Data storage devices store digitally encoded information on discs. Heads read data from or write data to discs which are supported for rotation relative to a base chassis by a spindle motor or drive. Heads include transducer elements, such as magnetoresistive, magneto-optical or inductive elements for read or write operations. An actuator assembly moves the head relative to select data tracks on the disc to read or write data to the disc surface or media.
Typically the head includes a slider having an air bearing surface which is coupled to a head suspension assembly. Rotation of the disc creates an air flow along the air bearing surface to provide a pressure profile and lift force. The lift force of the air bearing is countered by a load force supplied via a load beam of the suspension assembly to define in part a fly height of the slider. Slider fabrication processes typically introduce shape variations across the air bearing profile. The pressure profile of the air bearing slider is sensitive to variation in the air bearing profile. For contact starts and stops (CSS) the raised surfaces of the air bearing contact the disc surface. During operation the air bearing slider can intermittently contact the disc surface. Contact stiction between the slider or air bearing surfaces and disc surface during CSS or intermittent contact can interfere with drive operations. Embodiments of the present invention provide solutions to these and other problems, and offer other advantages over the prior art.
The present invention relates to a slider for a data storage device. The slider includes a bearing pad or surface having a raised bearing surface, a stepped bearing surface and a recessed pressure cavity or cavities. The recessed pressure cavity or cavities provides a reduced raised bearing surface area to reduce stiction and shape sensitivity. The recessed pressure cavity or cavities include a recessed cavity surface which is recessed from the raised bearing surface of the bearing surface or pad and a cavity step to the raised bearing surface. Other features and benefits that characterize embodiments of the present invention will be apparent upon reading the following detailed description and review of the associated drawings.
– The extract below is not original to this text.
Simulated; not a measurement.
{"formula": "Sc2Fe2GeSiB", "space_group": "Cm", "property": "magnetocrystalline anisotropy and orbital moments", "method": {"name": "r²SCAN with spin–orbit coupling, by second variation with a local stand-in for r²SCAN's exchange–correlation kernel in the spins' response", "program": "dft", "known_error": "On 20 ferromagnetic metals in our tests, given their measured structures and orders, it had the measured easy direction for 15 and the anisotropy constant within a factor of two for 10, but another order can reverse its sign."}, "notes": ["Orbital moments are means over a site's atoms, within atomic spheres, in second variation, and positive where parallel to the atom's spin.", "The finest k-mesh has 2,880 points, with 67 empty bands and a smearing of 0.1 eV.", "The anisotropy is for 0 K, and includes the dipolar energy. We haven't tested the orbital moments against measurements.", "The remaining notes are on the crystal's structure and ground state.", "r²SCAN puts the magnetic metals Cr, Fe and Co too low in energy beside many of their compounds, so one that has been made can seem unstable, most of all where that element is among its competing phases.", "r²SCAN can give a metal moments that are too large, or that the real one lacks, and can choose the wrong order."], "caution": "Some of these results are doubtful; see the notes after them.", "structure": {"cell": {"a": 10.336, "b": 3.922, "c": 6.462, "beta": 129.16}, "sites": [["Sc", "2a", 0, 0, 0], ["Sc", "2a", 0.1175, 0, 0.5828], ["Fe", "2a", 0.3429, 0, 0.1766], ["Fe", "2a", 0.7661, 0, 0.3911], ["Ge", "2a", 0.4058, 0, 0.5948], ["Si", "2a", 0.7188, 0, 0.9986], ["B", "2a", 0.5553, 0, 0.2861]], "relaxed_in": "r²SCAN", "starting_structure": "a calculated one from the Open Quantum Materials Database"}, "values": {"anisotropy_constant_MJ_per_m3": 0.051, "anisotropy_energy_meV_per_magnetic_atom": 0.016, "easy_axis": "[0.92 0 1]", "hard_axis": "b", "direction_is_clear_of_the_k_point_error": false, "orbital_moments_μB": {"spins along [0.92 0 1]": {"Fe1": 0.031, "Fe2": 0.034}, "spins along [−0.05 0 1]": {"Fe1": 0.021, "Fe2": 0.029}}}, "ground_state": {"method": "r²SCAN", "program": "dft", "energy_above_hull_meV_per_atom": 166, "magnetic_order": "ferrimagnetic"}, "notes_on_the_results": {"notes": ["In the calculated order, spins are opposed in all of the Fe1–Fe2 pairs at 2.79 Å and in all at 3.66 Å. An element's sites are numbered as they come in the structure. The real crystal's pattern can be another.", "Spin–orbit coupling is added to the collinear state by second variation. In r²SCAN the spin moments within atomic spheres are Fe1 −1.01, Fe2 1.10 μB.", "The easiest direction comes out as [0.92 0 1]. Spins along [−0.05 0 1] cost 0.0161 meV per magnetic atom more, and along b, the hardest, 0.0781. The barrier between the first two is K = 0.051 MJ/m³, to within about 0.047 from the k-points and their smearing. K is too near its error, so which direction is easier isn't settled.", "In meV per magnetic atom, the energy along [−0.05 0 1] less that along [0.92 0 1] is made of +0.0130 from spin–orbit coupling in second variation and +0.0031 from the dipolar fields of every atom's moment (without a sample's shape). Half the change in each element's spin–orbit energy is Sc +0.0034, Fe +0.0010, Ge +0.0072, Si +0.0013, B +0.0000. That splits what two elements cause together equally between them, and would add up to the first part if second order were exact.", "The DFT code's own check of how the spins respond is poor here, so second variation may be far off a self-consistent result."]}, "run_times": {"this_property": ["r²SCAN single point with force-theorem magnetic anisotropy, 2 runs (7 atoms, 360 k-points, spin-polarised): 83 s and 3.6 min (2,880-point k-mesh for the non-self-consistent bands) on 16 vCPUs (Intel Xeon).", "pymatgen, Ewald sums of magnetic dipoles: 1 s on 4 vCPUs (Intel Xeon).", "Together these used 79 vCPU-minutes."]}}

Head 108 includes slider 126 which carries transducer elements for read or write operations. Rotation of the disc provides an air flow along air bearing surfaces of the slider 126 to provide a pressure profile or lifting force Fair bearing between the bearing surfaces and the disc surface or media. The lifting force Fair bearing of the air bearing slider 126 is countered by a load force to define in part a fly height Hfly of the slider or head above the disc surface. Slider fabrication processes typically introduce shape variations across the air bearing profile or cross or length dimension of the slider. In particular, slider fabrication processes typically introduce a cross curve and/or crown to the slider body or air bearing surfaces. The shape and contour of the crown and/or cross-curve is non-uniform and can vary within manufacturing tolerance parameters.
Shape variations in the fabricated air bearing slider, or across the air bearing profile, provide a shape sensitive pressure profile (e.g. twist or roll shape sensitivity) which affects fly height parameters of the air bearing slider. The present invention relates to an air bearing surface or pad having a recessed pressure cavity or cavities. The recessed pressure cavity or cavities provide a recessed surface area along a cross or length dimension of the bearing surface or pad to reduce contact stiction and/or shape sensitivity.
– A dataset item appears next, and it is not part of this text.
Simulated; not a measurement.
{"formula": "Sr5Si6", "space_group": "Cmmm", "property": "electric field gradients and quadrupole couplings", "method": {"name": "r²SCAN", "program": "dft", "known_error": "In our tests on 74 crystals, 83 quadrupole couplings of various elements lay typically 10% from the measured ones, and within 25% four times in five, though small ones can be far off."}, "caution": "Some of these results are doubtful; see the notes after them.", "values": {"sites": null}, "structure": {"cell": {"a": 4.03, "b": 29.849, "c": 4.807}, "sites": [["Sr", "2a", 0, 0, 0], ["Sr", "4i", 0, 0.3869, 0], ["Sr", "4j", 0, 0.197, 0.5], ["Si", "4i", 0, 0.2742, 0], ["Si", "4j", 0, 0.0853, 0.5], ["Si", "4j", 0, 0.4594, 0.5]], "relaxed_in": "r²SCAN", "starting_structure": "a calculated one from the Alexandria database"}, "ground_state": {"method": "r²SCAN", "program": "dft", "energy_above_hull_meV_per_atom": 10, "magnetic_order": "none"}, "notes_on_the_results": {"notes": ["The gradients are for atoms at rest. Vzz is the tensor's principal value of largest size, in 10²¹ V/m², and η its asymmetry. C_Q is the size of eQVzz/h, for ⁸⁷Sr, which has spin 9/2 and Q = +305 mb (Stone, IAEA, INDC(NDS)-0833, 2021). A site's number counts its element's sites in the structure's order. None is given as a value, since a gradient at Sr didn't settle.", "At Sr1, Vzz = +1.06 along b and η = 0.68, so ⁸⁷Sr has C_Q = 7.84 MHz and its highest NQR line at 1.26 MHz.", "The gradient at Sr2 didn't settle, since its Vzz of about +0.21 changes by 0.10 on a coarser mesh of k-points.", "At Sr3, Vzz = −2.26 along a and η = 0.74, so ⁸⁷Sr has C_Q = 16.7 MHz and its highest NQR line at 2.65 MHz.", "Vzz at other sites: Si1 −3.43 (with η = 0.86, so of unsure sign), Si2 −3.17, Si3 −3.41.", "At another element's site that isn't called unsure, a coarser mesh of k-points may change the gradient by up to a quarter, or by 0.04 × 10²¹ V/m² where it is small."]}, "run_times": {"this_property": ["r²SCAN single point with electric field gradients, 2 runs (11 atoms): 6 s (432 k-points) and 9 s (800 k-points) on 16 vCPUs (AMD EPYC)."]}}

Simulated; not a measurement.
{"formula": "IrPdP", "space_group": "P4/nmm", "property": "orbital make-up of the electronic states", "method": {"name": "r²SCAN, with Löwdin's projections of the states", "program": "our DFT code", "known_error": "In our tests on 61 crystals, our DFT code and VASP agreed within 0.05 eV on a centre and 1 point on a share nine times in ten, but another choice of orbitals often changes a share by 10 to 60% of itself, and typically moves a centre by 0.1 eV, or by 0.3 for an early metal's d and 0.7 for a metal's p."}, "notes": ["Our DFT code projects the states on free atoms' orbitals, made orthogonal by Löwdin's method, and our own script averages over energy, so counts and shares are approximate.", "A shell's centre is the mean energy of the middle 80% of its filled states, over all its element's atoms, and its marks are the means around their 10% and 90% points. Its count includes its share of the bonds, so a formally empty shell has one too.", "Energies are from the Fermi level, and states are counted down to −12 eV, or −17 for P 3p. A shell may have gaps between its marks, so its centre is a mean and needn't be a level. Weight in a distant band can pull a mark far out, and the centre too.", "Densities of states are of both spins, and are converged to about 5%, except beside narrow peaks and in dips. Those at the Fermi level are averaged over about 0.1 eV, so beside a steep edge they take in its tail.", "The rest of the states lies in shells that aren't named, such as most elements' outer s, or in no orbital, as between the atoms. Most metals' empty p shells aren't projected on, so their neighbours' counts and shares take in part of that weight.", "These states are calculated without spin–orbit coupling, which would split Ir 5d."], "structure": {"origin_choice": 2, "cell": {"a": 3.871, "c": 5.939}, "sites": [["Ir", "2a", 0.75, 0.25, 0], ["Pd", "2c", 0.25, 0.25, 0.3957], ["P", "2c", 0.25, 0.25, 0.7724]], "relaxed_in": "r²SCAN", "starting_structure": "a guess, made by putting other elements into another crystal's structure, and relaxing or resizing it with learned potentials"}, "values": {"filled_shells": {"Ir 5d": {"electrons_per_atom": 7.9, "centre_eV": -4.23, "lower_mark_eV": -7.3, "upper_mark_eV": -1.6}, "Pd 4d": {"electrons_per_atom": 9.3, "centre_eV": -3.14, "lower_mark_eV": -5.4, "upper_mark_eV": -1.5}, "P 3p": {"electrons_per_atom": 3.4, "centre_eV": -6.22, "lower_mark_eV": -8.2, "upper_mark_eV": -2.4}}, "states_at_the_fermi_level_per_eV_per_atom": 0.16, "mean_states_per_eV_per_atom_in_ranges_from_the_fermi_level": {"−1.5 to 0 eV": 0.4, "−0.3 to 0 eV": 0.14, "0 to 0.3 eV": 0.14, "0 to 1.5 eV": 0.45}, "shares_at_the_fermi_level_percent": {"Pd 4d": 40, "P 3p": 25, "Ir 5d": 19, "the rest": 17}, "states_at_the_fermi_level_per_eV_per_atom_of_its_element": {"Ir 5d": 0.09, "Pd 4d": 0.19, "P 3p": 0.12}}, "ground_state": {"method": "r²SCAN", "program": "our DFT code", "energy_above_hull_meV_per_atom": 18, "magnetic_order": "none"}, "notes_on_the_results": {"notes": ["Within 1.5 eV of the Fermi level the density of states, per eV and atom and averaged over about 0.1 eV, is highest (0.94) at +1.00 eV. Within 1.5 eV of the Fermi level it is lowest (0.12) at −0.20 eV."]}, "run_times": {"this_property": ["Our DFT code, r²SCAN single point with density of states (6 atoms, 486 k-points, 3,179-point k-mesh for the density of states): 27 s on 4 vCPUs (AMD EPYC)."]}}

In the illustrated embodiment, cavity step 146 extends from the recessed cavity surface 142 to the raised cavity surface, although application is not limited to the specific embodiment or step rise shown. Also in the illustrated embodiment, the stepped bearing surface 136 extends between opposed sides 147, 148 of the bearing pad or surface 130 although application is not limited to the particular embodiment shown. Thus as described, the present invention provides a recessed pressure cavity for a bearing pad or surface to provide a recessed area for a bearing pad or surface (e.g. having a length to wide ratio less than or equal to 2.0) in addition to or in contrast to an elongate rail.
As previously described, rotation of the disc creates an air flow along the bearing pad or surface 130 to provide a pressure profile for operation. Air flow along the bearing pad or surface 130 is contained or pressurized relative to the pressure cavity 140 to provide an effective raised bearing surface or profile with reduced surface area and shape sensitivity. The raised bearing surface 134 of the pad or surface 130 is formed at the substrate level (zero etched depth) and the stepped bearing surface 136 and recessed cavity surface 142 are formed by a multiple stage milling process to form a plurality of etched depths for the stepped bearing surface 136 and the recessed cavity surface 142.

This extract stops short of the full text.